* [Document passage]:
★ ★ ★ ★ ★
Islamic Banking Comes of Age – But What’s Next?

Events of the last few years have forcefully shown the Muslim world’s resentment of the West’s power, influence and encroachment on its way of life. That power is nowhere more evident than in the finance arena, where Western banks and financial markets dominate but contradict strikingly with traditional Islamic beliefs. Over the past 25 years, however, a non-violent challenge to that dominance has been building.

The change has come from a caravan of Islamic financial institutions and Islamic subsidiaries of major international banks that have steadily expanded their operations. Islamic banking has gone from almost nothing to an industry with assets of hundreds of billions of dollars and half of the consumer market and 10% of the assets under management in countries such as Malaysia. Yet, it has still not emerged as a truly revolutionary force in the financial world. Whether it can make that leap is a crucial question for every Islamic banker. 

 

The Islamic holy book, the Qu’ran, includes a prohibition against charging riba, (excessive) interest, which was common in pre-Islamic Arabian society. For example, a riba rate might double a debt if it cannot be repaid when due, and continue to do so at every payment interval. While different interpretations exist among Islamic scholars and clerics as to how far this injunction against interest payments goes — riba is clearly outdated — most traditional Muslims view the charging or receiving of interest as being against their religion. This would seem to rule out conventional banking practices. But Muslims would still like to save money, keep up with inflation, invest in ways that will offer a steady return and meet other financial needs. In addition, Muslims would also like the companies they own to expand, build new plants and accommodate working capital needs. These contradictory demands of religious belief and economic necessity have provided the impetus to the origin and growth of Islamic banking.    

 

The contradictions were not a big deal when the Middle East and other predominantly Muslim areas were poor. Those desperate or determined enough could use Western banks. But when petro-dollars starting pouring into the Middle East during the 1970s, and local companies and governments planned major capital spending projects, the monopoly on finance held by foreign banks rankled. A school of economic thought began developing that explored new ways of meeting the saving, investing and financing needs of Muslims in a religiously acceptable way.

 

In 1973 seven Arab nations banded together to form the Islamic Development Bank, which would function like the World Bank in promoting economic development, regional trade and Islamic financial markets but do so in a way that was acceptable to Islam. (The bank was launched in 1975 and now has 55 member states.) Several countries, including Turkey, that were looking for new ways to fund development projects conceived of products such as revenue bonds that were compliant with Shariah or Islamic law because they did not distribute interest.  “It was part of a development strategy for financial markets,” says Wharton finance professor N. Bulent Gultekin, formerly the head of Turkey ’s Privatization and Housing department and later a governor of that country’s central bank. “There was concern that many people didn’t use banks or financial services because interest was prohibited,” he explains.
★ ★ ★ ★ ★
* [Task description]:
Answer these questions from the passage on Islamic banking:
(a) What share of the assets under management does Islamic banking hold in countries such as Malaysia?
(b) During which decade did petro-dollars start pouring into the Middle East?
(c) In what year was the Islamic Development Bank launched, and how many member states does the passage say it now has?
★ ★ ★ ★ ★
DFT results

Crystal; Space group; System; Theory; Remark; Net magnetic moment [μB per atom]; lab value
Mn3TeO6; R-3; -; PBE+U; -; 0.0; -
LiMn₂N₂F₂; Cm, monoclinic; +1% biaxial strain in the (001) plane, other dimensions held; PBE+U; not the ground state; 1.0; -
gamma′-Fe₄C; -; -; AM05; -; 1.6; -
Na₂Mn₂AsSb; P4mm, tetragonal; -; LDA; -; 0.0; -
★ ★ ★ ★ ★
* [Answer to the exercise]:
(a) 10%.
(b) The 1970s.
(c) It was launched in 1975 and now has 55 member states.